Friday, May 27, 2022

The Twelfth Day of July by Joan Lingard

Title: The Twelfth Day of July: A Novel of Modern Ireland
Author: Joan Lingard
Publication: Thomas Nelson, hardcover, 1970
Genre: Middle-grade fiction
Setting: Belfast, Northern Ireland, 20th century
Description: Sadie and Tommy are Protestants, Kevin and Brede are Catholics – they live just a few streets apart but attend different schools, shop in different stores, and have different attitudes about the forthcoming July celebration. Irish Protestants celebrate the Glorious Revolution on July 12th which commemorates Protestant King William of Orange's victory over his father-in-law, Catholic King James II. Sadie Jackson’s family is eagerly decorating the houses on their block with flags and bunting; in the forthcoming Orange parade, Sadie is going to be a drum majorette in a purple velvet costume and her brother Tommy is going to play his flute with the Lodge pipe band. 

Kevin McCoy and his friend Brian have taken a dare – to leave the Catholic neighborhood, go to the Protestant area after dark and paint “Down with King Billy” under one of their murals. Sadie sees them from her window, chases after them with her brother, and catches up with Kevin as he slips and falls, although he escapes. They begin a series of practical jokes, which require dangerous forays onto each other’s turf, recognizing they might be friends under other circumstances, until things go too far and someone gets hurt.
My Impression: Can Protestant Sadie and Catholic Kevin get along, even if their neighborhoods are bitter enemies? Lingard grew up in Belfast and her affection for the city is obvious as describes the crowded streets and tired parents, the way a neighborhood suddenly shifts from Catholic to Protestant, and the weary police who have more urgent things to do than untangle a teenage squabble.  I read this five-book series many years ago but had forgotten about it until I considered going to Belfast (I just wish my friend Angela were going home to visit her family at the same time). While Sadie and Kevin are the hot-tempered, irrepressible stars, there are appealing secondary characters, including his sister Brede:
“Where’ll it end, Kevin?

“When one side admits defeat.” He stood up. “And that side won’t be ours.”

“You never give in, do you?”

“Why should I? This is a matter of principle. We’re defending our religion, Brede.”

Brede sighed. “Maybe that’s just an excuse. You don’t have to go around writing on Protestant walls to be a good Catholic.”

“You’re a pacifist, that’s what.” He went inside.

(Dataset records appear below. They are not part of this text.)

DFT results

r²SCAN run on H interstitial in 2:3:1 (In:Ga:Zn) amorphous In-Ga-Zn oxide, q = +1, H attached to an O that binds Ga at 2.19 Å, In at 2.30 Å and In at 2.33 Å, with the second-nearest O 1.94 Å from H (remark: a learned potential made the glass; this method's wavenumbers just missed their lab check) finished: harmonic O–H stretch wavenumber = 3388 cm-1, O–H distance = 0.984 angstrom, H Bader charge = 0.60 e
HSE06 ΔSCF run on SiO2 on Si0.5Ge0.5(001) pseudomorphic to Si, O atom (bonded to 2 Si at 1.63 to 1.66 Å with an angle of 130°; 3.4 Å from the defect's centre; 0.8 Å into the amorphous SiO2 from the interface) at a Si dangling bond (backed by two Si and one Ge) (charge 0; spin moment 1 μB; 0.8 Å into the Si0.5Ge0.5 from the interface) in a stack (remark: atoms' shifts narrowly missed their lab check; one small model of the interface; the alloy is an ordered stand-in; the mean of any spin-split line) finished: O 1s BE shift (reference: mean peak position inside the amorphous SiO2, defect absent) = -1.14 eV
optB88-vdW//rev-vdW-DF2 run on the reaction AlH2I* → AlH2* + I* on Al/Ni-terminated NiAl(110) (remark: the same calculation in rev-vdW-DF2 missed its lab check) finished: activation energy from the adsorbed reactant = 0.08 eV, apparent activation barrier, referenced to the gas-phase reactant = -1.92 eV
HSE06 on r2SCAN geometries run on amorphous Ga-Zn-O with Ga:Zn = 2:1, Zn atom (bonded to 4 O; 3.36 Å from the defect) at interstitial H (charge +1; as a hydroxyl; nearest metals Zn at 2.3 Å, Ga at 2.4 Å, Zn at 2.6 Å, Zn at 2.8 Å and Ga at 3.1 Å) (remark: such values missed their lab check; a learned potential made the glass) finished: ⁶⁷Zn C_Q = -23.6 MHz
r2SCAN+rVV10 run on clean m-ZrO2(-111), top Zr atom (originally bonded to 6 O) carrying 2 acac (the surface has 2 H on its O atoms), surface area of 1.33 nm² per cell (remark: a state may be metastable; crowded by its periodic images) finished: q_Bader(Zr) = 2.72 e, total Bader charge on the ligands = -1.43 e, outward shift of the Zr atom = 0.06 angstrom, shortest Zr-surface bond distance, d_min = 2.06 angstrom, number of bonds anchoring the zirconium atom to the surface that remain = 5
TASK run on interface-adjacent O vacancy in the SiO2/4H-SiC(11-20) heterostructure, site in the amorphous SiO2 film, 3.0 Å off interface 2, CN = 2 (Si) (remark: one site in one model; the same calculation in HSE06 missed its lab check) finished: Hubbard U of the defect level, U_eff, with q = +1 as the middle charge state = -0.98 eV
RPBE + harmonic transition-state theory on rescaled rev-vdW-DF2 geometries and vibrations run on diffusion of subsurface H toward the Si-terminated CoSi2(111) surface, the most weakly bound atom of an adsorbed layer of 10.1 H atoms/nm² (5 per cell), with the others left on the surface, from its most stable site up to 2.58 Å deep to that on the surface, no tunneling (remark: not checked against measurements; the thin clean slab is slightly more stable with its upper planes slid; rough, as the saddle is mainly a motion of other atoms; the saddle leads to a state with another adatom moved) finished: log₁₀ rate constant (s⁻¹) at 200 °C = 8.1, log₁₀ rate constant (s⁻¹) at 300 °C = 9.0, log₁₀ rate constant (s⁻¹) at 400 °C = 9.6
harmonic transition-state theory on r2SCAN+rVV10//rev-vdW-DF2 run on cyclo[CH(SiI3)CHCHCHCH]* -> cyclo[CH(SiI2)CHCHCHCH]* + I* on Si-terminated TaSi2(10-12) (remark: the same calculation in rev-vdW-DF2 missed its lab check on barriers) finished: base-10 logarithm of the forward reaction rate constant in s⁻¹ at 200 °C = 1.4, base-10 logarithm of the forward reaction rate constant in s⁻¹ at 300 °C = 3.4, base-10 logarithm of the forward reaction rate constant in s⁻¹ at 400 °C = 4.8, log10 of the reactive sticking coefficient at 300 °C = -2.6
r2SCAN on HSE06 geometries run on Si, Re on a lattice site (ReSi), charge +1, spin 1, about Td symmetry, nucleus: Si with 3 Si at 2.37 Å and 1 Re at 2.41 Å, 2.41 Å from the atom with the most spin, mean of 4 alike finished: net spin within the atom's Voronoi cell = 0.002 electrons
r²SCAN run on C segregant at the Σ11 (113)[1-10] STGB in fcc Ir, lowest-energy site, one solute atom per 0.86 nm² finished: nearest Ir neighbor distance of the C solute = 1.96 angstrom, Bader charge of the C solute = -0.60 e, carbon solute atomic volume from Voronoi analysis = 9.3 Å^3
HSE06-D3(BJ)//r2SCAN+rVV10 run on HfF4 in amorphous form, reaction Hf* + 4 F* + SiBr4(g) → Hf vacancy + HfF3Br(g) + SiFBr3(g) at a top Hf atom (originally bonded to 6 F), surface area of 1.39 nm² per cell (remark: r2SCAN+rVV10 missed its lab check on which materials etch; one site of one small amorphous model) finished: ΔE_rxn per atom removed (overall reaction) = 2.43 eV
r2SCAN+rVV10 run on O3 on amorphous HfO2 with 6.7 OH/nm², non-dissociative adsorption, θ = 0.84 nm⁻² (remark: the gap nearly closes, so it's sensitive to the cell and method; one small patch, and a learned potential made the glass) finished: distortion energy of the surface on adsorption = 0.67 eV, adsorbate deformation energy = 0.22 eV, interaction energy of the strained adsorbate and surface in the distortion/interaction analysis = -1.80 eV, dispersion component of the adsorption energy from the nonlocal correlation functional = -0.22 eV, ZPE change on adsorption = 0.04 eV, largest harmonic wavenumber of the adsorbed species = 1103 cm-1
CCSD(T)//ωB97X-D3(BJ) run on GeF2 + O⁻ channel of DEA to gaseous GeOF2 (remark: not checked against measurements) finished: E_th (thermochemical, 0 K) = 1.64 eV
ωB97M-V without VV10//ωB97X-D3(BJ) run on gaseous RuF2(CO), name: carbonyldifluororuthenium (remark: not checked against measurements) finished: isotropic static electronic polarizability = 7.13 Å^3
r2SCAN+rVV10//rev-vdW-DF2 run on solid Fe(C4H6)(CO)3 (C4H6 has SMILES C=CC=C), molecular crystal, space group P212121 (remark: the same calculation in rev-vdW-DF2 missed its lab check on differences between like compounds) finished: electronic sublimation energy (no vibrational corrections) = 79.2 kJ/mol, subl. enthalpy (298 K) = 73.7 kJ/mol
LDA run on a (110) superlattice of rutile TiO2 and GeO2, 2 and 1 cation planes in turn, stress-free, space group Cmmm, the ideal rutile cell's axes a ≤ b, single domain at 0 K and fixed strain (remark: the same calculation in r2SCAN+rVV10 missed its lab check; undoped rutile TiO2 comes out much too soft) finished: minimum eigenvalue of the total (electronic + ionic) dielectric tensor = 37.1, intermediate principal value of the static permittivity tensor = 69.5, maximum static dielectric eigenvalue ε_max = 168
ωB97M-V/SMD//B3LYP-D4 run on Si–O bond cleavage in Si(OH)3-OSiH3 (a cluster model of SiO2) by F⁻ in aqueous solution, 1 further explicit water, etchant at 1 mol/L, associative path (remark: this method missed its lab check; with so few waters the separated reactants lie too high, so the etchant seems too reactive) finished: G_rel of the reactant complex (RC) at 25 °C, with the infinitely separated reactants set to zero = -16.9 kJ/mol, Gibbs energy of activation Δ‡G for TS1 measured from the isolated reactants (formation of the Si-F bond, 25 °C) = 3.0 kJ/mol, Gibbs energy of the addition intermediate at 25 °C measured from the isolated reactants = -18.9 kJ/mol, ΔG‡(TS2) with respect to the separated reactants for Si–O bond scission at 25 °C = 20.8 kJ/mol, ΔG_PC relative to isolated reactants (T = 25 °C) = 1.0 kJ/mol
binary-encounter-Bethe (BEB) theory on Hartree-Fock orbitals with an ωB97M-V threshold run on gaseous Zr(CH2tBu)Cl3, name: trichloro(neopentyl)zirconium (remark: not checked against measurements; Hartree-Fock's electronic state may differ from DFT's) finished: total ionization cross section at an incident electron energy of 70 eV = 25.3 Å², total ionization cross section at an incident electron energy of 100 eV = 24.6 Å², total ionization cross section at an incident electron energy of 200 eV = 19.4 Å², total ionization cross section at an incident electron energy of 500 eV = 11.3 Å², total ionization cross section at an incident electron energy of 1000 eV = 6.85 Å²
r²SCAN run on amorphous Ga-Zn-O with Ga:Zn = 5:1, Ga atom (neighbours O at 1.81, 1.81 and 1.86 Å; nearest metal Ga at 2.72 Å; 1.59 Å from the defect) at an O vacancy (charge +1; the missing O was bonded to 3 Ga; nearest metals Ga at 1.6 Å, Ga at 1.7 Å, Ga at 2.6 Å, Ga at 3.3 Å and Ga at 3.4 Å) (remark: not checked against measurements; a learned potential made the glass; the structure isn't a minimum in HSE06; this method's Ga and In couplings were 30 to 70% too small in two measured radicals; the isotropic part lacks core polarization; this form is never the stable one in HSE06) finished: A_iso(⁶⁹Ga) = 696 MHz, principal hyperfine parameter A_ii(⁶⁹Ga), smallest by absolute value = 636 MHz, principal ⁶⁹Ga hyperfine coupling constant of intermediate magnitude = 640 MHz, principal ⁶⁹Ga HFCC (largest in magnitude) = 812 MHz
LDA run on tetragonal P42/nmc HfO2 with In and Nb substituting 12.5% and 12.5% of the cations, respectively, zero external stress, random alloy modelled by one Hf24In4Nb4O64 SQS (remark: not checked against measurements; the tetragonal cell is distorted, and is tetragonal only on average) finished: average ion-clamped dielectric constant ε_∞ = 5.36
LC-ωPBE-D3(BJ)/SMD//B3LYP-D4 run on oxidation of the Si-Si bond in the silicon cluster model SiH2F-SiH3 by H2O2 in aqueous solution, 1 M etchant, +3 explicit H2O, multi-step oxidation (remark: this method missed its lab check) finished: maximum Gibbs energy rise from the reactants or any minimum to a later transition state at 25 °C = 111.6 kJ/mol, log₁₀(k_TST/s⁻¹) per bond (25 °C, [etchant] = 1 M) = -6.8
PBE0-D4//rev-vdW-DF2 run on solid Nb(C8H5F3NO)(OiPr)4 (C8H5F3NO has SMILES [O-]C(=Cc1ccccn1)C(F)(F)F), molecular crystal in the P21/c structure, primitive cell of 4 formula units (remark: the same calculation in rev-vdW-DF2 missed its lab check on differences between like compounds) finished: electronic sublimation energy (no vibrational corrections) = 118.0 kJ/mol, ΔH_subl at 298 K (est., static energy less 2RT) = 113.0 kJ/mol, D4 dispersion correction to the static sublimation energy = 130.0 kJ/mol
r2SCAN+rVV10 on rescaled rev-vdW-DF2 geometries run on C migration (inward) at RuAl(100) (Al termination), carbon at 1.4 atoms per nm², moving from its lowest energy minimum at depths up to 2.15 Å to its lowest at depths of 2.15 to 4.3 Å (remark: not checked against measurements) finished: overall barrier height excluding zero-point energy = 1.51 eV
rev-vdW-DF2 run on CH3C(C)NH(ads) → CH3CNH(ads) + C(ads) on Rh(111) finished: breaking C–C bond length in the transition state = 1.97 angstrom, absolute value of the transition-state imaginary frequency, frozen slab = 375 cm-1, Q_ads^TS (Bader, net) = -0.44 e, zero-point energy correction to the forward activation energy = -0.07 eV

“It’s not a dirty word, is it?” she called after him.
Brede realizes right away that Kevin is enjoying the rivalry with Sadie because he loves a good argument and conflict. She also knows that the excitement he likes leads to trouble. Trouble also seems to follow Sadie around – for example, when she tries to make money selling chips so she can buy decorating supplies, she nearly burns down her family’s home. When she is caught defacing the McCoys’ kitchen table she runs away and has to spend the night hiding in a trash can.

With some books these days, you get near the end, only to find a cliffhanger or no definitive ending at all, because the author has decided the book is launching a series, and book 2 is not usually published yet. Here, the reader is glad to realize it’s a series because we want to know more about Sadie and Kevin, although we are already sure their parents will not approve of this friendship!
This interview with Joan Lingard states that the Kevin and Sadie series has sold over one million copies. It also reveals that she loved Enid Blyton, the Chalet School books, and Biggles growing up. Of course, I now want to reread the whole series.  Have you read it?

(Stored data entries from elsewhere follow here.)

With CCSD(T)//ωB97X-D3(BJ), we obtain for the gas-phase dissociative ionization e⁻ + NtBu → (CH3)2CN⁺ (rearranged) + CH3 + 2 e⁻ (parent molecule: tert-butylnitrene) (remark: not checked against measurements) a minimum energy thermochemically required for the reaction at 0 K of 7.00 eV.

With B3LYP-D4/C-PCM, we obtain for the first transition state in the aqueous oxidation of the Si-C bond of Si(OH)3-CH2SiH3 (a cluster model of SiC or SiCO) by H2SO5 (3 further explicit waters, etchant at 1 mol/L, its parts already together, multistep oxidation; at this point: Si-O forms and 2 H transfers) a Si–C(leaving group) distance of 1.845 angstrom, a magnitude of the imaginary frequency ν‡ of 78 cm^-1, an internuclear distance of the nascent Si–O bond of 2.316 angstrom and a ∠(forming bond, bond to LG) of 82 degrees.

Calculations on the reaction SiCl2(g) → SiCl2* (addition to dangling bonds; one Si atom bonds to the bare site) at a bare C atom at a step's edge on H-precovered 4H-SiC(0001) surface with bilayer steps, bare only where the reaction needs open sites (H on an adjacent C, 2.62 nm² surface cell) with RPBE//r2SCAN+rVV10 (remark: not checked against measurements) yield a binding energy before reaction (negative if bound) of 0.14 eV and a reaction energy relative to the separated reactants of -0.72 eV.

With r2SCAN+rVV10, we obtain for Pca2₁ Hf0.5Zr0.5O2 with 12.5% Sb on cation sites, compensated by vacancies on 3.12% of O sites (fully relaxed, single Hf14Zr14Sb4O62 SQS) an effective coordination number around Sb of 4.7, a mean bond distance of Sb to its bonded neighbours of 2.142 angstrom, an effective coordination number around Hf of 6.5, a mean bond distance of Hf to its bonded neighbours of 2.123 angstrom, an effective coordination number around Zr of 6.4 and a mean bond distance of Zr to its bonded neighbours of 2.134 angstrom.

With PBEsol (partly with r2SCAN force constants) + T-matrix and Boltzmann transport, we obtain for substitutional Sn on the B site in c-BN (q = +1, defect density 1×10²⁰ cm⁻³, without phonon-carrier scattering) (remark: the same calculation in r2SCAN missed its lab check on dopants that give free carriers; from a small supercell, whose images affect the defect strongly) a ⟨τ_ph-def⁻¹⟩ at 3 THz (mass difference only) of 2.8 ns⁻¹, a ⟨τ_ph-def⁻¹⟩ at 4 THz (mass difference only) of 14 ns⁻¹, a ⟨τ_ph-def⁻¹⟩ at 6 THz (mass difference only) of 620 ns⁻¹, a ⟨τ_ph-def⁻¹⟩ at 8 THz (mass difference only) of 250 ns⁻¹, a ⟨τ_ph-def⁻¹⟩ at 12 THz (mass difference only) of 65 ns⁻¹ and a ⟨τ_ph-def⁻¹⟩ at 16 THz (mass difference only) of 61 ns⁻¹.

Calculations on the reaction O-H* + HfCp(NMe2)3 → O-Hf(C5H5)(NMe2)2* + HNMe2 (HfCp(NMe2)3 = (cyclopentadienyl)tris(dimethylamido)hafnium) at a full inhibitor layer of methanethiol (bound by MeSH + OH* → CH3S* + H2O; 3.3 per nm²), less one molecule per cell, on amorphous HfO2 with 6.7 OH per nm² (1.19 nm² cell) with optB88-vdW//r2SCAN+rVV10 (remark: not checked against measurements; one patch of a glass that a learned potential made) yield an E_TS relative to the separated reactants of -1.08 eV, a ΔE‡ (from the adsorbed state) of 0.37 eV, an inhibitor-induced shift in transition-state energy (inhibited minus uninhibited surface, each at its best site) of 0.65 eV and a ΔE_rxn (separated reactants → separated products) of -1.17 eV.

Calculations on a 6-atom Ta cluster on hydroxylated α-Al2O3(0001), with 15.3 bridging OH per nm² (unreacted with the surface) with rev-vdW-DF2 (remark: the same calculation in r2SCAN+rVV10 missed its lab check; may include a change of the surface itself; rests on an intact structure that is metastable against reacting with the surface; the flat form isn't level) yield an energy of the heaped or upright form less the flat-lying form of -3.64 eV.

Calculations on the reaction Al(CH3CH(CH2)CH3)2(iPr-amd)* → Al(CH3CH(CH2)CH3)(iPr-amd)* + CH3CH(CH2)CH3* on Al/Co-terminated CoAl(110) (iPr-amd: N,N'-diisopropylacetamidinate) with harmonic transition-state theory on rev-vdW-DF2 (remark: this method missed its lab check on barriers; further bonds break past the saddle) yield a base-10 logarithm of the forward reaction rate constant in s⁻¹ at 200 °C of 12.6, a base-10 logarithm of the forward reaction rate constant in s⁻¹ at 300 °C of 12.7, a base-10 logarithm of the forward reaction rate constant in s⁻¹ at 400 °C of 12.8, a log10(k_rev/s⁻¹) at 300 °C, per site at unit coverages of 1.5 and a reactive sticking coefficient at 300 °C (log10) of 0.0.

Calculations on the bimolecular oxidative-addition reaction between Ru(CO)4(g) and CH3OH(g) producing RuH(CH3O)(CO)4(g) with PBE0-D3(BJ)//ωB97X-D3(BJ) (remark: the same calculation in ωB97M-V missed its lab check on activation energies) yield a H(TS) − H(separated reactants) at 298 K on the singlet (S = 0) surface of 72.9 kJ/mol.

With rev-vdW-DF2 on r2SCAN+rVV10 geometries, we obtain for the reaction Si-O + H2 → Si-H + H-O of one molecule with one Si-O bond in FSG (SiOF) with 7 at.% F (modeled as Si36F8O68) (attack at the Si of one SiO4 unit, 1.62 Å bond taken as typical, leaving O shared by 2 Si with a bridging angle of 150°) (remark: barely checked against measurements; the glass is a bond-switching model; probably about 0.2 eV too low, to judge by coupled cluster on molecules) a ΔE‡ (relative to the separated gas molecule and glass) of 2.59 eV and an activation energy E_a from the lowest-energy pre-reaction state at the bond of 2.73 eV.

With r2SCAN+rVV10, we obtain for one triplet O2 molecule in densified amorphous SiO2 network (at the limiting constriction of one model cell, a ring with 8 Si and 8 O, centered 1.65 Å from the closest atom of the gas-free glass, tightest contact O–O at 2.43 Å) (remark: not checked against measurements; the glass is a bond-switching model; the search can miss sites where the gas takes an electron or reacts) a permeation barrier (highest point on the lowest-barrier path through the glass, relative to the free gas) of 1.26 eV, a migration barrier from the lowest-energy site to the highest saddle point on the most favorable path through the glass of 1.51 eV and a zero-point energy (ZPE) correction to the energy barrier for permeation of 0.06 eV.

Calculations on fluorine abstraction from adsorbed Al(N(CH3)2)2F by the aluminum-terminated (110) face of gamma-TiAl to leave Al(N(CH3)2)2 and F on the surface with optB88-vdW//rev-vdW-DF2 (remark: the same calculation in rev-vdW-DF2 missed its lab check) yield a forward activation barrier from the adsorbed reactant of 0.65 eV and an apparent activation barrier, referenced to the gas-phase reactant of -2.29 eV.

With rev-vdW-DF2, we obtain for Ta(NtBu)(NMe2)3 adsorbed on bare Cu(111) (molecularly adsorbed at 0.67 per nm²) (remark: the same calculation in r2SCAN+rVV10 missed its lab check) an adsorption energy, defined as E(adsorbate/surface) − E(surface) − E(free adsorbate) of -1.43 eV.

With r2SCAN+rVV10, we obtain for the reaction SiCl3* → SiCl2* + Cl* (decomposition of an adsorbed fragment; the group's Cl moves to a surface Si atom that is two bonds from its site, and its Si atom bonds to a surface Si atom that is two bonds from its site) at the two atoms of one dimer (Si-SiCl3 and Si-Cl) on otherwise clean Si(001)-2×1 (2.36 nm² cell) a TS distance between the Cl and Si atoms that become bonded of 2.12 angstrom, a R(Si-Si) in the transition-state geometry, new bond of 3.98 angstrom, a d(Si–Cl) at the TS (bond cleaved) of 3.66 angstrom and a lower bound on the imaginary vibrational wavenumber of the transition state of 85 cm^-1.

Calculations on a pair of neutral Li and Ir atoms in vacuum (lowest state found, impact parameter b = 0, vs. E_cm) with scalar-relativistic ωB97M-V (remark: not checked against measurements) yield a minimum interatomic separation R_min in a collision at 300 eV of 0.536 angstrom, a minimum interatomic separation R_min in a collision at 1000 eV of 0.3531 angstrom and a minimum interatomic separation R_min in a collision at 3000 eV of 0.2214 angstrom.

Calculations on the gas-phase dissociative ionization e⁻ + SiH3(dmp) → SiH3⁺ + dmp + 2 e⁻ (dmp: 3-dimethylaminopropyl) with B2GP-PLYP-D3(BJ)//ωB97X-D3(BJ) (remark: not checked against measurements) yield a minimum energy thermochemically required for the reaction at 0 K of 11.62 eV.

Source: My library used to have many of Lingard's books, but they are gone; I had to get this via ILL from Bridgewater State.  One funny thing about this book where everyone is fixated on being Catholic or Protestant - no mention of attending church, just the backdrop of the Troubles.


Lex @ Lexlingua said...

No, I haven't read it! But the mention of Enid Blyton, even in passing, is sure to appeal. Anybody who loves/ loved Blyton (and Anne of Green Gables) is just fine in my opinion, haha. :) ~Lex

Helen said...

I read Across the Barricades years ago and wasn't even aware that it was the second book in a series until after I'd finished it. I kept intending to go back and read the first one, but never did. Thanks for reminding me!

Katrina said...

I didn't realise that this series existed, it sounds interesting especially as this one was published just as 'The Troubles' kicked off in earnest. We visited friends in Belfast as soon as the army retreated from the town and you could go to the shops without going through a turnstile. The atmosphere was very strange though and it still felt dangerous.

LyzzyBee said...

I loved this story as a teenager - I read the copy that's first in your illustrations and it took me right back - must have had it from the library, and the other ones. It taught me about the Troubles, really.